Rice Paper: 6775 Wilson Blvd (Eden Center), Falls Church, VA 22044; (703) 538-3888;

It’s time for another visit to Eden Center, as we wanted to review at least one more restaurant here before this blog’s first birthday (which will be New Year’s Eve). We launched with the idea of — eventually — reviewing every restaurant at Eden Center. At this rate, we’ll complete the mission in, oh, about thirty years. Why so slow? The traffic pattern at Seven Corners; more on that in a future post.

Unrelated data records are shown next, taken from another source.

Computed values

According to DFT (r2SCAN), Mn$_4$Ni$_3$Cu$_8$Au (space group P4/mmm) has an incompressibility of 148 GPa.
At the r2SCAN+rVV10 level, InNbTe$_3$ (space group Pc) shows a V/N of 29.7 Å^3/atom.
At the DFT (r2SCAN) level, LiBaSr$_2$Sc$_2$GaAs$_2$O$_5$ (space group Cmme) shows a magnetic moment per atom of 0.00 μ_B/atom.
According to r2SCAN+U, CrSiO3 (space group Fmmm) has a maximum local moment m$_{max}$ of 2.90 μB, a saturation magnetic polarisation J$_s$ of 0.00 T and an energy gain of the FM state over the most stable alternative spin configuration of -199 meV per magnetic atom.
According to DFT (r2SCAN), Sc5C3As (space group Cmcm) has a V/N of 15.5 Å^3/atom.
At the DFT (r2SCAN) level, Li$_2$CdGe (space group P$\bar{3}$m1) shows a V/N of 18.5 Å^3/atom.
At the DFT (r2SCAN) level, Zr$_3$WOs$_3$Si$_2$ (space group P$\bar{6}$2m) shows a formation enthalpy of -0.65 eV per atom.
At the DFT (r2SCAN) level, CdBe$_2$O$_3$ (space group P6$_1$) shows a V/N of 9.7 Å^3/atom.
According to DFT (r2SCAN), NiAs-type manganese antimonide (space group P6$_3$/mmc) has a formation enthalpy of -0.23 eV per atom. Measurements on it find a formation enthalpy of -0.26 eV/atom (298 K, thermochemical tables).
According to r2SCAN+rVV10, HfVFe (space group Imma) (remark: the magnetic order is undecided) has a maximum local moment m$_{max}$ of 1.99 μB, a saturation magnetic polarisation J$_s$ of 0.13 T and a modulus of the electron spin polarization P(E$_F$) of 16 %.
At the r2SCAN+rVV10 level, Cu$_2$FeGaTe$_4$ (space group I$\bar{4}$2m) shows a ρ of 5.98 g/cm^3, an energy relative to competing phases of 60 meV per atom, an E$_{coh}$ of 3.45 eV per atom and an electronic DOS g(E$_F$) of 0.00 per eV per atom.
At the DFT (r2SCAN) level, Ba4SnIr2O12 (space group R-3m) shows a theoretical electronic band gap of 0.92 eV.
According to DFT (r2SCAN), LiTi$_9$Co$_2$C$_9$ (space group P4/mmm) has a formation enthalpy of -0.76 eV per atom.
According to hybrid DFT (HSE06), Cs$_2$NiFeO$_4$ (space group P$\bar{1}$) has a theoretical electronic band gap of 3.25 eV.
At the DFT (r2SCAN) level, Ca$_3$Hf$_2$Ge (space group Pm) (remark: the magnetic order is undecided) shows a maximum local moment m$_{max}$ of 0.41 μB, a saturation magnetic polarisation J$_s$ of 0.02 T and a modulus of the electron spin polarization P(E$_F$) of 10 %.
At the DFT (r2SCAN) level, HfTaOs$_4$Al$_2$ (space group P4/mmm) shows a V/N of 15.1 Å^3/atom.
According to r2SCAN+rVV10, CuIn2Si2N5 (space group P21) has a ρ of 5.99 g/cm^3, an energy relative to competing phases of 71 meV per atom and an E$_{coh}$ of 4.92 eV per atom.
According to DFT (r2SCAN), TaNbIr$_6$ (space group Fm$\bar{3}$m) has a formation enthalpy of -0.71 eV per atom.
According to DFT (r2SCAN), the (110) facet of fcc gold has a specific surface energy of 1.00 J m-2. In the lab, Au (Fm-3m) shows a mean surface energy of 1.39 J/m² (at melting point).
At the DFT (r2SCAN) level, Sc2VON2 (space group P3m1) shows a theoretical minimum direct energy gap of 0.46 eV.
According to r2SCAN+rVV10, ScIr$_2$O$_7$ (space group P2$_1$/c) (no spin) has a formation enthalpy of -1.47 eV per atom.
At the DFT (r2SCAN) level, AlPSe4 (space group I-4) shows a magnetic moment per atom of 0.00 μ_B/atom.
According to hybrid DFT (HSE06), K2MnH4 (space group Pnma) has a theoretical electronic band gap of 4.07 eV.
At the DFT (r2SCAN) level, Sc$_2$GaB$_2$ (space group C2/m) shows a formation enthalpy of -0.75 eV per atom.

DFT results

| formula | space group | functional | remark | result |
|---|---|---|---|---|
| scandium oxychloride (ScOCl) | R$\bar{3}$m | DD-r²SCANH | - | calculated E$_g$ 6.40 eV |
| YTeBr | Pmmn | r²SCAN+D4 | - | calculated difference between the minimum direct gap and the fundamental band gap of the freestanding monolayer 0.19 eV; isolated-layer ionization energy IE (work function if metallic) 5.76 eV; work function difference ΔΦ between the two faces of a free-standing layer 0.00 eV; calculated band gap shift of the free-standing single layer relative to the bulk 0.10 eV; net magnetic moment per unit area of a freestanding monolayer 0 μB per nm² |
| (001)-oriented LaFe$_2$P$_2$ surface | I4/mmm | RPBE | - | RPBE adsorption energy of C 2.62 eV; RPBE adsorption energy of O -1.66 eV; ΔE_C* − ΔE_O* (RPBE) 4.28 eV |
| BP doped to 10^19.6 cm⁻³ with beryllium and grown at 1100 °C in 10^0 bar of hydrogen with the anion chemical potential a fraction 0.5 of the way from the anion-poor to the anion-rich limit | - | VASP (PBEsol with hybrid band edges) | in holes, at the solubility limit | log₁₀ of the upper limit on doping in cm⁻³ 18.64 |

compound; space group; system; method; remark; result
orthorhombic ordered Si₁.₅Ge₀.₅C; Imm2, orthorhombic; -; DFT (LDA); doubtful: it includes the strain energy of another functional's geometry; heat of formation 0.1 eV per atom
(100)-oriented orthorhombic CdHgZnTe₃ surface; Imm2, orthorhombic; 9.0 Å slab; HSE06@PBE; -; calculated minimum vertical band gap 1.768 eV
(112̄0)-oriented trigonal ordered HgS₀.₅Se₀.₅ surface; P3m1, trigonal; 8.5 Å slab; HSEsol; -; calculated minimum vertical band gap 1.617 eV
monoclinic ordered Sn₀.₂₅Si₀.₇₅O₂; C2/m, monoclinic; -; DFT (PBEsol); -; "⟨ε_∞⟩ 3.753; orientationally averaged refractive index in the long-wavelength limit 1.937"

For this review, we choose one of the most highly-rated restaurants in this Little Saigon village. It has an extensive menu from which we order Ốc Len Xào Dừa (snails with coconut cream) and the Imperial Autumn Rolls, which the menu describes thusly: “Crispy rice thread wrapper filled with marinated minced prawn, crab, taro, and yam combined with added spices and wrapped into rolls.” For all of that, you’d think we might know what to expect — but no. You grab the prawn tail and dip the wrapped, fried concoction in a slightly spicy orange marmalade sauce. It’s crunchy, not too oily, and pretty original.

The soup is even more unexpected — a bowl of seasoned coconut cream with scant vegetables and dozens of snails, still in their hard shells. The idea is that you suck the snail meat out of both ends of the shell, fat side first. For all the effort, we don’t get much payoff — but never having sucked both ends of a snail before, maybe our heart just isn’t in it.

There’s also lẩu — Vietnamese hot pot, served here as a group meal — and phở, and pretty much every subcategory of Vietnamese cuisine with which we’re familiar except banh mi. (For that, try Nhu Lahn, just around the corner.)

We’d recommend this place for its authentic cuisine — McSaigon this is not — and to the more adventurous or just plain curious. And the Bánh Hỏi Gà Nướng Chanh aren’t scary (Grilled Lemon Chicken Skewers with Steamed Vermicelli). In any case, definitely try the Imperial Autumn Rolls.

♦ “100 Very Best Restaurant[s] 2016
Washingtonian review
♦ We never realized Vietnamese, which is often Anglicized, features so many diacritics, circumflexes and crossbars.